On 2017-11-09 18:00, Erik Österlund wrote:
> Hi,
>
> In an effort to remove explicit calls to GC barriers (and other
> orthogonal forms of barriers, like encoding/decoding oops for compressed
> oops and fencing for memory ordering), I have built an API that I call
> "Access". Its purpose is to perform accesses with declarative semantics,
> to handle multiple orthogonal concerns that affect how an access is
> performed, including memory ordering, compressed oops, GC barriers for
> marking, reference strength, etc, and as a result making GCs more
> modular, and as a result allow new concurrently compacting GC schemes
> utilizing load barriers to live in harmony in hotspot without everyone
> going crazy manually inserting barriers if UseBlahGC is enabled.
>
> CR:
> https://bugs.openjdk.java.net/browse/JDK-8189871
>
> Webrev:
> http://cr.openjdk.java.net/~eosterlund/8189871/webrev.00/
>
> So there are three views of this I suppose:
>
> 1) The frontend: how this is actually used in shared code
> 2) The backends: how anyone writing a GC sticks their required barriers
> in there
> 3) The internals: how accesses find their way from the frontend to the
> corresponding backend
>
> == Frontend ==
>
> Let's start with the frontend. I hope I made this fairly simple! You can
> find it in runtime/access.hpp
> Each access annotates its declarative semantics with a set of
> "decorators", which is the name of the attributes/properties affecting
> how an access is performed.
> There is an Access<decorator> API that makes the declarative semantics
> possible.
>
> For example, if I want to perform a load acquire of an oop in the heap
> that has "weak" strength, I would do something like:
> oop result = Access<MO_ACQUIRE | IN_HEAP |
> ON_WEAK_OOP_REF>::oop_load_at(obj, offset);
>
> The Access API would then send the access through some GC backend, that
> overrides the whole access and tells it to perform a "raw" load acquire,
> and then possibly keep it alive if necessary (G1 SATB enqueue barriers).
>
> To make life easier, there are some helpers for the most common access
> patterns that merely add some default decorator for the involved type of
> access. For example, there is a RawAccess for performing AS_RAW accesses
> (that bypasses runtime checks and GC barriers), HeapAccess sets the
> IN_HEAP decorator and RootAccess sets the IN_ROOT decorator for
> accessing root oops.
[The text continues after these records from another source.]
First-principles data

cubic perovskite SrFeO3 in Pm-3m, +1.5% uniaxial strain along [001] by HISS (remark: without LO-TO splitting) -> highest zone-center phonon frequency 557 cm-1; vs experimental value: unstrained SrFeO3 (cubic perovskite, Pm-3m): highest zone-centre phonon = 559 cm⁻¹ (300 K, far-infrared ellipsometry)
KAuCl2 in P6_3/mmc, no. 194 by PET-MAD-S 1.6 (machine-learned potential) (remark: without LO-TO splitting) -> highest zone-center phonon frequency 355 cm-1
tetragonal CdGa$_{2}$SiN$_{4}$ in I$\bar{4}$2m, at 10 GPa by hybrid DFT (HSE06) (remark: without LO-TO splitting) -> highest zone-center phonon frequency 883 cm-1
orthorhombic RbBeCl$_{3}$ in Cmc2$_{1}$ by r²SCAN+D3(BJ) (remark: without LO-TO splitting) -> highest zone-center phonon frequency 630 cm-1
rhombohedral KAsF$_{6}$ (potassium hexafluoroarsenate(V)) in R$\bar{3}$ by DFT (PBEsol) (remark: without LO-TO splitting) -> highest zone-center phonon frequency 668 cm-1
Hf2Si2SeS in P4mm, on the lattice of Hf2Ge2SeS by N12 (remark: without LO-TO splitting) -> highest zone-center phonon frequency 331 cm-1
rock-salt InAs in Fm-3m, -4.5% uniaxial strain along [110], other dimensions held by DFT (PBEsol) (remark: without LO-TO splitting) -> highest zone-center phonon frequency 157 cm-1; vs experimental value: unstrained InAs (F-43m): highest zone-centre phonon = 216.3 cm⁻¹ (Raman line scan)
orthorhombic Ca$_{2}$ThS$_{4}$ in Cmmm, -1.5% uniaxial strain along [001] by r²SCAN+D3(BJ)-ATM (remark: without LO-TO splitting) -> highest zone-center phonon frequency 290 cm-1
NaO in P63/mmc by DFT (r2SCAN) (remark: without LO-TO splitting) -> highest zone-center phonon frequency 783 cm-1; vs experimental value: NaO (P-62m): highest zone-centre phonon = 793 cm⁻¹ (powder, Raman spectroscopy)
trigonal RbPbIrH$_{6}$ in P3m1 by DFT (PBEsol) (remark: without LO-TO splitting) -> highest zone-center phonon frequency 2024 cm-1
CdZn5S4Se2 in P3m1 by hybrid DFT (HSE06) (remark: without LO-TO splitting) -> highest zone-center phonon frequency 333 cm-1
orthorhombic BaMgO$_{2}$ in Pnma by DFT (PBEsol) (remark: without LO-TO splitting) -> highest zone-center phonon frequency 678 cm-1
trigonal CdPbSeTe in P3m1 by DFT (PBEsol) (remark: without LO-TO splitting) -> highest zone-center phonon frequency 156 cm-1
monoclinic BeIn$_{2}$SnAs$_{2}$P$_{2}$ in C2, at 1 GPa by DFT (PBEsol) (remark: without LO-TO splitting) -> highest zone-center phonon frequency 556 cm-1
stannite Cu$_{2}$HgGeTe$_{4}$ in I$\bar{4}$2m by PET-OMAD-S (machine-learned potential) (remark: without LO-TO splitting) -> highest zone-center phonon frequency 216 cm-1
cubic Cr$_{3}$Si (trichromium silicide) in Fm$\bar{3}$m, +1.6% uniaxial strain along [001], other dimensions held by DFT (r2SCAN) (remark: doubtful; without LO-TO splitting) -> highest zone-center phonon frequency 351 cm-1
orthorhombic Ca$_{2}$SnO$_{4}$ (dicalcium stannate) in Pnma by DFT (PBEsol) (remark: without LO-TO splitting) -> highest zone-center phonon frequency 663 cm-1
γ′-TaCo$_{3}$, -0.75% biaxial strain in the (001) plane by DFT (r2SCAN) (remark: without LO-TO splitting) -> highest zone-center phonon frequency 283 cm-1
B1 zinc monoxide, +1% uniaxial strain along [001] by DFT (r2SCAN) (remark: without LO-TO splitting) -> highest zone-center phonon frequency 253 cm-1; vs experimental value: ZnO (P63mc): highest zone-centre phonon = 552 cm⁻¹ (the silent B1 mode, at 10 K, by inelastic neutron scattering, on a single crystal)
rhombohedral AuMnS$_{2}$ in R$\bar{3}$m by DFT (r2SCAN) (remark: doubtful: it relaxed to a cell whose proportions differ from the given one's by over 8%; without LO-TO splitting) -> highest zone-center phonon frequency 402 cm-1
orthorhombic Cs$_{4}$Na$_{2}$Li$_{2}$TeSe$_{3}$ in Fmm2, at 4.5 GPa by DFT (r2SCAN) (remark: without LO-TO splitting) -> highest zone-center phonon frequency 338 cm-1
tetragonal Au$_{2}$HgGeTe$_{4}$ in I$\bar{4}$2m, -1% uniaxial strain along [100] by PET-MAD-S 1.6 (machine-learned potential) (remark: without LO-TO splitting) -> highest zone-center phonon frequency 202 cm-1
tetragonal AgCuHgGeS$_{4}$ in I$\bar{4}$ by PET-OMat-S (machine-learned potential) (remark: without LO-TO splitting) -> highest zone-center phonon frequency 342 cm-1
rhombohedral KNaSr$_{2}$Br$_{6}$ in R3 by DFT (r2SCAN) (remark: without LO-TO splitting) -> highest zone-center phonon frequency 148 cm-1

Computed values

Formula & Symmetry & System & observed & Theory & Remark & Result \\
\hline
orthorhombic KLuZr$_2$O$_6$ & Pmm2 & - & - & DFT (r2SCAN) & - & density 5.584 g/cm³; mean distance to the nearest neighbour 2.093 Å; lattice constant a 3.604 Å; lattice constant b 7.971 Å; lattice constant c 5.099 Å; mean distance from the Lu site to its 8 nearest neighbours 2.396 Å \\
IrNi3Si8 & R-3m & +2.4% biaxial strain in the (0001) plane & - & GFN1-xTB (tight binding) & - & volume 15.7 Å³ per atom \\
monoclinic Zr$_6$AlSb & C2/m & - & - & SevenNet-l3i5 (machine-learned potential) & - & lowest optical phonon at the zone centre (negative if imaginary) 72.71 cm⁻¹ \\
monoclinic Hf$_3$Ti$_5$N$_8$ & P2/m & - & - & PET-OMat-S (machine-learned potential) & - & bulk modulus 253 GPa \\
monoclinic Cs$_2$Zn$_2$Sb$_2$SeS$_5$ & Cm & - & - & DFT (LDA) & - & density 4.599 g/cm³; mean distance to the nearest neighbour 2.553 Å; lattice constant a 14.82 Å; lattice constant b 3.950 Å; lattice constant c 10.85 Å; β of the conventional cell 92.03 ° \\
triclinic Li$_2$Al$_2$SiGe$_3$O$_{12}$ & P1 & ε_[100] = +1.6%, uniaxial & - & PET-OMat-S (machine-learned potential) & - & energy relative to the unstrained cell 1.382 meV/atom; uniaxial stress, positive in tension 2.552 GPa \\
InGaN2 & R3m & - & - & GFN1-xTB (tight binding) & - & volume 14.9 Å³ per atom \\
Fe3Co2Ni & P4/mmm & - & - & DFT-PBEsol & - & magnetic moment 2.06 μB per atom \\
trigonal InAlAs$_2$ & P3m1 & - & - & DFT-PBEsol & - & hole mass (harmonic mean over directions) 0.134 m_e \\
Co2Ag3Cu & P2/m & +1.5% shear strain between [100] and [010] & - & DFT-PBEsol & - & magnetic moment 0.56 μB per atom \\
MnSO4 & Cmcm & spins alternating (001) planes & - & DFT-PBE & - & magnetic moment 0.00 μB per atom \\
Hg2ZnS2Se & I-4m2 & - & - & DFT-PBE & - & volume 25.8 Å³ per atom \\
trigonal W$_2$Mo$_2$SSe$_7$ & P3m1 & biaxially strained by -1% in the (0001) plane & - & PBE+D3(BJ) & - & electron effective mass 0.52 electron masses \\
cubic Pt & Fm$\bar{3}$m & - & shear modulus = 64.2 GPa (pure, drawn), Young's modulus = 171 GPa (face-centered cubic), C11 = 346.7 GPa (cubic, single crystal), C12 = 250.7 GPa (single crystal, 300 K) & DFT-PBE & - & density of states within about 0.2 eV of the Fermi level 1.878 states/eV per atom; mean Fermi velocity 4.066 10⁵ m/s; shear modulus (Hill average) 56.88 GPa; Young's modulus (Hill average) 158.8 GPa; elastic constant C11 313.1 GPa; elastic constant C12 223.2 GPa \\
2H-SiC & P6$_3$mc & [11$\bar{2}$0] axis strained by -2.25%, remaining dimensions unchanged & - & Tersoff (force field) & - & energy relative to the unstrained cell 8.150 meV/atom; uniaxial stress, positive in tension -11.33 GPa \\
cubic LiDyPd$_4$ & F$\bar{4}$3m & - & - & DFT-PBEsol & - & volume 17.2 Å³ per atom \\
InGaAsSb & P3m1 & - & - & PET-OMat-S (machine-learned potential) & - & formation energy -0.15 eV per atom \\
L10 FePt & P4/mmm & - & - & DFT-PBE & without LO-TO splitting & highest zone-center phonon 226 cm⁻¹ \\
rhombohedral Sn$_3$PtS$_7$Se & R3m & - & - & PW91 & - & hole mass (harmonic mean over directions) 0.918 m_e \\
hexagonal LiAlO$_2$ & P6$_3$/mmc & - & LiAlO2 (P41212): volume = 10.43 Å³/atom (345 K, diffraction) & DFT (r2SCAN) & - & volume 9.7 Å³ per atom \\
TaCrC2 & P-6m2 & at 5 GPa & - & r2SCAN+rVV10 & - & density of states within about 0.2 eV of the Fermi level 0.631 states/eV per atom; mean Fermi velocity 3.703 10⁵ m/s \\
cubic Cr$_3$Ni$_9$Ga$_4$ & Pm$\bar{3}$m & - & - & DFT-PBE & - & formation energy -0.17 eV per atom \\
BaFe2TiO6 & R3 & +2% uniaxial strain along [0001], other dimensions held & - & HSEsol & - & calculated band gap 2.94 eV \\
rhombohedral In$_3$GaH$_{12}$ & R$\bar{3}$m & - & - & SevenNet-0 (machine-learned potential) & - & formation energy 0.22 eV per atom \\
HfZrTaSe$_6$ & - & 2D slab, -0.75% equibiaxial in-plane strain & - & DFT-PBE & - & density of states within about 0.2 eV of the Fermi level 0.303 states/eV per atom \\
hexagonal ZrCl$_3$ & P6$_3$/mcm & ε_[1$\bar{1}$00] = -0.75%, uniaxial & - & PBE+D3(BJ) & doubtful & density of states within about 0.2 eV of the Fermi level 0.385 states/eV per atom \\
cobalt pentlandite (Co$_9$S$_8$) & - & ε_[001] = -3%, uniaxial & unstrained Co9S8 (Fm-3m): volume = 14.39 Å³/atom (diffraction) & DFT (r2SCAN) & - & volume 13.3 Å³ per atom \\
monoclinic Sc$_3$GaN$_4$ & P2$_1$/m & - & - & DFT-PBEsol & - & calculated smallest direct gap 0.456 eV \\
orthorhombic Ta$_2$O$_5$ & Pmmn & ε_[001] = +3%, uniaxial & unstrained Ta2O5 (Pmmm): volume = 12.73 Å³/atom (diffraction) & DFT-PBEsol & - & volume 14.1 Å³ per atom \\
SnSSe & - & 2D slab, in the MoSSe lattice & - & DFT-PBEsol & doubtful & work function 5.38 eV \\
PbZn2Ge2 & I4/mmm & - & - & WC & - & density of states within about 0.2 eV of the Fermi level 0.305 states/eV per atom \\
orthorhombic AgNiAsO$_4$ & Cmcm & - & - & PBE+U & - & lattice constant a 5.555 Å; lattice constant b 9.073 Å; lattice constant c 6.838 Å \\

DFT results

GGA-PBEsol gives Be2Ir4GaAl (R-3m) (+1.6% biaxial strain in the (0001) plane, other dimensions held) a D(E) averaged from about 0.2 eV below to about 0.2 eV above EF of 0.278 states/eV per atom, a strain energy per atom of 10.88 meV per atom and an average in-plane normal stress (+ tensile, − compressive) of 8.754 GPa.
AM05 gives HfTi3N4 (Cmmm) (+2% biaxial strain in the (001) plane, other dimensions held) a D(E) averaged from about 0.2 eV below to about 0.2 eV above EF of 0.448 states/eV per atom.
GGA-PBEsol predicts that rock-salt ScN (Fm-3m) has a D(E) averaged from about 0.2 eV below to about 0.2 eV above EF of 0.031 states/eV per atom, a G_VRH of 166.4 GPa, an E_VRH of 396.4 GPa, a single-crystal elastic constant C11 of 429.4 GPa, a single-crystal elastic constant C12 of 106.4 GPa and a single-crystal elastic constant C44 of 169.7 GPa.
GGA-PBEsol predicts that face-centered cubic nickel (+1.5% (111) biaxial strain) has a D(E) averaged from about 0.2 eV below to about 0.2 eV above EF of 1.693 states/eV per atom, a Fermi velocity averaged over the Fermi surface of 2.797 10⁵ m/s, a spin polarisation near the Fermi level of -79.61 %, a largest atomic spin magnetic moment of 0.620 μ_B, a strain energy per atom of 6.169 meV per atom and an average in-plane normal stress (+ tensile, − compressive) of 6.380 GPa. Measurements on unstrained Ni (Fm-3m) find an ordered moment of 0.6 μB (for Ni, reduced to saturation at 0 K).
GGA-PBE predicts that Ni3Co3Fe2 (P4mm, No. 99) has a D(E) averaged from about 0.2 eV below to about 0.2 eV above EF of 0.763 states/eV per atom, a spin polarisation near the Fermi level of -57.14 % and a largest atomic spin magnetic moment of 2.678 μ_B.
GGA-PBEsol predicts that Ge2Si3C3Sn2 (R3m) (+2% biaxial strain in the (0001) plane, other dimensions held) (remark: doubtful: the k-mesh, or the interpolation on it, may be too coarse) has a D(E) averaged from about 0.2 eV below to about 0.2 eV above EF of 0.083 states/eV per atom.
LDA gives LaIr5 (P6/mmm) a D(E) averaged from about 0.2 eV below to about 0.2 eV above EF of 1.297 states/eV per atom.
rev-vdW-DF2 predicts that L10 CoNi (P4/mmm) (at 15 GPa) has a D(E) averaged from about 0.2 eV below to about 0.2 eV above EF of 1.061 states/eV per atom, a Fermi velocity averaged over the Fermi surface of 3.457 10⁵ m/s, a spin polarisation near the Fermi level of -71.86 % and a largest atomic spin magnetic moment of 1.582 μ_B. As measured, CoNi (alloy, Fm-3m) at ambient pressure has an ordered moment of 1.8 μB (for Co, neutron diffuse scattering).
rev-vdW-DF2 gives Bi2MnP2I2 (R-3m, No. 166) (remark: doubtful) a D(E) averaged from about 0.2 eV below to about 0.2 eV above EF of 0.153 states/eV per atom and a spin polarisation near the Fermi level of -15.45 %.
GGA-PBE predicts that NdLaH6 (R-3m, No. 166) (remark: doubtful) has a D(E) averaged from about 0.2 eV below to about 0.2 eV above EF of 0.176 states/eV per atom and a spin polarisation near the Fermi level of 85.84 %.
optB88-vdW predicts that Ge2Sn3 (R-3m) (remark: doubtful) has a D(E) averaged from about 0.2 eV below to about 0.2 eV above EF of 0.093 states/eV per atom.
r²SCAN predicts that SnHg4Se4Te (R3m, No. 160) (remark: doubtful) has a D(E) averaged from about 0.2 eV below to about 0.2 eV above EF of 0.261 states/eV per atom.
optB88-vdW gives Cr2Tl (I4/mmm) a D(E) averaged from about 0.2 eV below to about 0.2 eV above EF of 0.900 states/eV per atom and a Fermi velocity averaged over the Fermi surface of 3.059 10⁵ m/s.
GGA-PBEsol gives titanium disulphide (TiS2) (P-3m1, No. 164) (-1.5% (0001) biaxial strain) a D(E) averaged from about 0.2 eV below to about 0.2 eV above EF of 0.216 states/eV per atom and a Fermi velocity averaged over the Fermi surface of 3.882 10⁵ m/s.
GGA-PBEsol gives Co3Au3Sn2 (P-6m2) a D(E) averaged from about 0.2 eV below to about 0.2 eV above EF of 1.114 states/eV per atom, a spin polarisation near the Fermi level of -59.65 % and a largest atomic spin magnetic moment of 1.130 μ_B.
r²SCAN gives Ni6CoPt (P4/mmm, No. 123) a D(E) averaged from about 0.2 eV below to about 0.2 eV above EF of 1.065 states/eV per atom, a spin polarisation near the Fermi level of -69.22 % and a largest atomic spin magnetic moment of 2.071 μ_B.
GGA-PBE predicts that Ni2Fe (I4/mmm, No. 139) has a D(E) averaged from about 0.2 eV below to about 0.2 eV above EF of 0.808 states/eV per atom, a Fermi velocity averaged over the Fermi surface of 3.672 10⁵ m/s, a spin polarisation near the Fermi level of -52.04 % and a largest atomic spin magnetic moment of 2.556 μ_B.
r²SCAN gives NbSnPb2O6 (P4/mmm, No. 123) a D(E) averaged from about 0.2 eV below to about 0.2 eV above EF of 0.496 states/eV per atom.
GGA-PBEsol gives Fe3Sb (Pm-3m, No. 221) a D(E) averaged from about 0.2 eV below to about 0.2 eV above EF of 1.192 states/eV per atom, a Fermi velocity averaged over the Fermi surface of 2.498 10⁵ m/s, a spin polarisation near the Fermi level of -39.38 %, a G_VRH of 45.65 GPa, an E_VRH of 122.5 GPa and a single-crystal elastic constant C11 of 158.7 GPa.
GGA-PBE predicts that In5AuNi2Pd2 (Pm, No. 6) (+1% (001) biaxial strain) (remark: doubtful) has a D(E) averaged from about 0.2 eV below to about 0.2 eV above EF of 0.410 states/eV per atom.
r²SCAN gives WAg (Pm-3m, No. 221) a D(E) averaged from about 0.2 eV below to about 0.2 eV above EF of 1.172 states/eV per atom and a Fermi velocity averaged over the Fermi surface of 3.918 10⁵ m/s.
LDA (VWN) predicts that Gd3CSb (Pm-3m, No. 221) (remark: doubtful) has a D(E) averaged from about 0.2 eV below to about 0.2 eV above EF of 1.036 states/eV per atom and a spin polarisation near the Fermi level of -42.04 %.
GGA-PBEsol gives CuAl2 (I4/mmm, No. 139) (+2% strain along [100], no Poisson relaxation) a D(E) averaged from about 0.2 eV below to about 0.2 eV above EF of 0.370 states/eV per atom and a stress along the uniaxial loading direction (positive for tension) of 3.395 GPa.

So for the previous call, I could simply do:
>
> oop result = HeapAccess<MO_ACQUIRE | ON_WEAK_OOP_REF>::oop_load_at(obj,
> offset);
>
> The access.hpp file introduces each decorator (belonging to some
> category) with an explanation what it is for. It also introduces all
> operations you can make with access (loads, stores, cmpxchg, xchg,
> arraycopy and clone).
>
> This changeset mostly introduces the Access API but is not complete in
> annotating the code more than where it gets very awkward if I don't.
>
> == Backend ==
>
> For a GC maintainer, the BarrierSet::AccessBarrier is the top level
> backend that provides basic accesses that may be overridden. By default,
> it just performs raw accesses without any GC barriers, that handle
> things like compressed oops and memory ordering only. The ModRef barrier
> set introduces the notion of pre/post write barriers, that can be
> overridden for each GC. The CardTableModRef barrier set overrides the
> post write barrier to mark cards, and G1 overrides it to mark cards
> slightly differently and do some SATB enqueueing. G1 also overrides
> loads to see if we need to perform SATB enqueue on weak references.
>
> The raw accesses go to the RawAccessBarrier (living in
> accessBackend.hpp) that performs the actual accesses. It connects to
> Atomic and OrderAccess for accesses that require that.
>
> == Internals ==
>
> Internally, the accesses go through a number of stages in
> access.inline.hpp as documented at the top.
>
> 1) set default decorators and get rid of CV qualifiers etc. Sanity
> checking also happens here: we check that the decorators make sense for
> the access being performed, and that the passed in types are not bogus.
> 2) reduce types so if we have a different type of the address and value,
> then either it is not allowed or it implies we use compressed oops and
> remember that we know something about whether compressed oops are used
> or not, before erasing address type
> 3) pre-runtime dispatch: figure out if all runtime checks can be
> bypassed into a raw access
> 4) runtime dispatch: send the access through a function pointer that
> upon the first invocation resolves the intended GC AccessBarrier
> accessor on the BarrierSet that handles this access, as well as figures
> out whether we are using compressed oops or not while we are at it, and
> then calls it through the post-runtime dispatch
> 5) post-runtime dispatch: fix some erased types that were not known at
> compile time such as whether the address is a narrowOop* or oop*
> depending on whether compressed oops was selected at runtime or not, and
> call the resolved BarrierSet::AccessBarrier accessor (load/store/etc)
> with all the call-site build-time and run-time resolved decorators and
> type information that describes the access.
>
> Testing: mach5 tier1-5
>
> Thanks,
> /Erik